Sure, our home is getting much closer to being paid off, but it’s because we follow the “and” strategy. We have liquidity, no debt, maxed out our retirement accounts, met other financial goals and we are paying down our mortgage. We would not payoff our mortgage faster at the risk of retirement. You need to consider both to be successful long-term.

Mortgage Basics. So What Else Can You Do

If all else fails and you are absolutely incessant about paying off your mortgage early, there are easy ways to make it happen. Whether you have a 15 year or 30 year mortgage, it is still a long time. Debt can wear on you mentally.

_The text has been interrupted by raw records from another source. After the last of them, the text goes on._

Calculated properties

SnGe3Se3Te (Pm), +3.38% shear strain between [010] and [100] / GLLB-SC / electron band mass: 0.25 mₑ
WSe2 (P-6m2), under 1 GPa / GFN1-xTB (tight binding) / electron band mass: 0.57 mₑ
Sc2YLa3O9 (P3m1), cell parameters taken from La3YLu2O9 / r2SCAN meta-GGA / electron band mass: 1.47 mₑ
KPF6 (R-3), shear strain of +1.8% between the [0001] and [11-20] directions / HSE06 hybrid DFT / electron band mass: 0.59 mₑ
CaB2F8 (P-3m1), biaxial ε_∥ = +0.8%, (0001) plane / rev-vdW-DF2 / electron band mass: 0.83 mₑ
RbBrI6 (R-3m) / HSE06 hybrid DFT / electron band mass: 0.24 mₑ
BaLaO6I (P312), on the lattice of BaLuO6I / r2SCAN meta-GGA / electron band mass: 0.62 mₑ
C4H4As8 (P21/c) / r²SCAN+D3(BJ) (remark: doubtful) / electron band mass: 0.65 mₑ
monoclinic Ag2CO3, +1.5% uniaxial strain parallel to [100] / r2SCAN meta-GGA / electron band mass: 0.72 mₑ
PdSe2Br6 (P-1) / rVV10 / electron band mass: 1.16 mₑ
In2Ca2SrAs4 (P1), P1 configuration / DFT (PBEsol) (remark: doubtful: the gap is so narrow that the bands may be inverted) / electron band mass: 0.29 mₑ
MgSiO3 (P21/c) / r²SCAN+D3(BJ) / electron band mass: 0.44 mₑ
ordered Ba0.25Sr0.75ZrO3 (Amm2) / SG4 / electron band mass: 0.63 mₑ
C2H8ClN5O (P-1), under uniaxial strain of -4.5% in the [001] direction, other dimensions fixed / DFT-LDA (remark: doubtful) / electron band mass: 5.65 mₑ
Sr2SI2 (R-3m) / r²SCAN+D3(BJ) / electron band mass: 0.80 mₑ
Mg5ZnSe3Te3 (P3m1), -1.5% biaxial strain in the (11-20) plane / DFT (PBEsol) / electron band mass: 0.17 mₑ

Compound; Symmetry; System; Method; net magnetization [μ_B/atom]
Cl1 Cr2 I1 Se2; Pmm2, No. 25; (001) plane strained biaxially by +1%; r²SCAN+rVV10; 1.00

{"formula": "MFM capacitor at V = 0 (film: Pca21 Hf0.5Zr0.5O2 (001), both electrodes: Mo (110))", "case": "8 cation planes thick, ordered alloy, bcc Mo strained to fit the film, abrupt single-domain model, polarization counted from cubic fluorite, with 1/2 O removed and 1/2 N added for each outermost cation at its top interface, polarized away from the top interface", "xc": "RPBE on r2SCAN+rVV10 geometries", "remark": "not checked against measurements; includes any change in the interface's reconstruction", "energy change from the stoichiometric interface (relative to O2 and N2 at 0 K, uncorrected) [eV per O replaced]": 2.11}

Here are a few of my favorite concepts:

Can I Pay Off My Mortgage Early:

Check with your mortgage company first. Some companies only accept extra payments at specific times and/or may charge pre-payment penalties.  Make sure your payment is applied to the principle, not next month’s payment. There is a huge difference!

Bi-Weekly Payments:

This concept is pretty simple, make half of your mortgage payments every two weeks. That will result in 26 half-payments, which equals 13 payments, one more than is expected each year. This will take 4 years off your mortgage (e.g. $225,000 mortgage @ 4% over 30 years). I have included a link to a bi-weekly payment calculator to see what it can save you!

Throw Extra Money At It: 

If you can’t afford to move towards a bi-weekly payment, consider one additional annual payment. It is important that this payment goes towards your principle. Remember, if you have a $1200 mortgage, that is scraping together an extra $100 per month to apply. This will take 3 years off your mortgage (e.g. $225,000 mortgage @ 4% over 30 years). I have included a link to an additional payment calculator. Try it out!

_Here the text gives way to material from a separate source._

First-principles data

r2SCAN+rVV10 gives a wurtzite Al0.67Sc0.33N(0001) capacitor with short-circuited Pt(110) electrodes (t = 8 cation layers, ordered zigzag chains of minority cations, fcc Pt strained to film, monodomain, abrupt interfaces, layers numbered along +P) (remark: not checked against measurements; the electrode is strained by up to 6.5%) an out-of-plane polar cation-anion offset in cation plane 1 of 0.42 Å, an out-of-plane polar cation-anion offset in cation plane 2 of 0.50 Å, an out-of-plane polar cation-anion offset in cation plane 3 of 0.50 Å, an out-of-plane polar cation-anion offset in cation plane 4 of 0.50 Å, an out-of-plane polar cation-anion offset in cation plane 5 of 0.50 Å and an out-of-plane polar cation-anion offset in cation plane 6 of 0.49 Å.

r2SCAN+rVV10 gives a zero-bias junction of w-Al0.67Sc0.33N(0001) with Si-terminated CoSi2(111) on both sides (8 cation planes thick, ordered alloy with zigzag chains of the rarer cation, fluorite-type CoSi2 strained to fit the film, abrupt single-domain model, polarized from bottom to top, with one N moved from the film's outermost layer into the electrode at the bottom interface, one per 83 Å², neutral cell, planes counted from the interface that the polarization points away from) (remark: not checked against measurements; an electrode reconstructed) an out-of-plane polar cation-anion offset in cation plane 1 of 0.47 Å, an out-of-plane polar cation-anion offset in cation plane 2 of 0.52 Å, an out-of-plane polar cation-anion offset in cation plane 3 of 0.52 Å, an out-of-plane polar cation-anion offset in cation plane 4 of 0.51 Å, an out-of-plane polar cation-anion offset in cation plane 5 of 0.51 Å and an out-of-plane polar cation-anion offset in cation plane 6 of 0.51 Å.

r2SCAN+rVV10 predicts that a short-circuited metal-ferroelectric-metal capacitor of P4mm PbTiO3(001) with RuO2-terminated SrRuO3(001) as the metal (25 cation planes thick, ending in PbO, cubic perovskite SrRuO3 strained to fit the film, abrupt single-domain model, planes counted from the interface that the polarization points away from) (remark: not checked against measurements) has an out-of-plane polar cation-anion offset in cation plane 1 of 0.36 Å, an out-of-plane polar cation-anion offset in cation plane 2 of 0.27 Å, an out-of-plane polar cation-anion offset in cation plane 3 of 0.37 Å, an out-of-plane polar cation-anion offset in cation plane 4 of 0.29 Å, an out-of-plane polar cation-anion offset in cation plane 5 of 0.37 Å and an out-of-plane polar cation-anion offset in cation plane 6 of 0.29 Å.

r2SCAN+rVV10 predicts that ferroelectric t-PbTiO3(001) (P4mm) between (001)-oriented platinum plates with no voltage across them (17 cation planes thick, ending in TiO2, fcc Pt strained to fit the film, abrupt single-domain model, with Zr in place of all the outermost cations at its top interface, polarized away from the top interface, planes counted from the interface that the polarization points away from) (remark: not checked against measurements) has an out-of-plane polar cation-anion offset in cation plane 1 of 0.58 Å, an out-of-plane polar cation-anion offset in cation plane 2 of 0.49 Å, an out-of-plane polar cation-anion offset in cation plane 3 of 0.33 Å, an out-of-plane polar cation-anion offset in cation plane 4 of 0.49 Å, an out-of-plane polar cation-anion offset in cation plane 5 of 0.34 Å and an out-of-plane polar cation-anion offset in cation plane 6 of 0.48 Å.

Refinance To A Shorter Term:

You can always pay off the mortgage if you have a shorter term. Today, there are various loan options including 15, 20 and 25 year terms.  These terms typically come with a lower interest rate, but as it is over a shorter duration, it will create a higher monthly payment and refinancing typically carries closing costs. We did it about 4 years ago and it has been the best thing for us. If you have the extra liquidity, this is one to consider.

Downsize Your Home: 

This can be a drastic step if you have a larger family or kids. If it’s about reducing your mortgage it is an option to consider. You can always consider selling your house and finding a place to live that is smaller. This includes one with a smaller price tag. In some cases it may allow you to live completely debt free. While I am not saying move to a tiny house, do we really need houses that are over 3000 square feet? I find it a hard argument.

So should you pay off your mortgage early? Like most things in life, it’s a choice and it is a choice you own.

The goal is to be informed and make the best decision for you.

Remember that life is a game never won or lost, only played.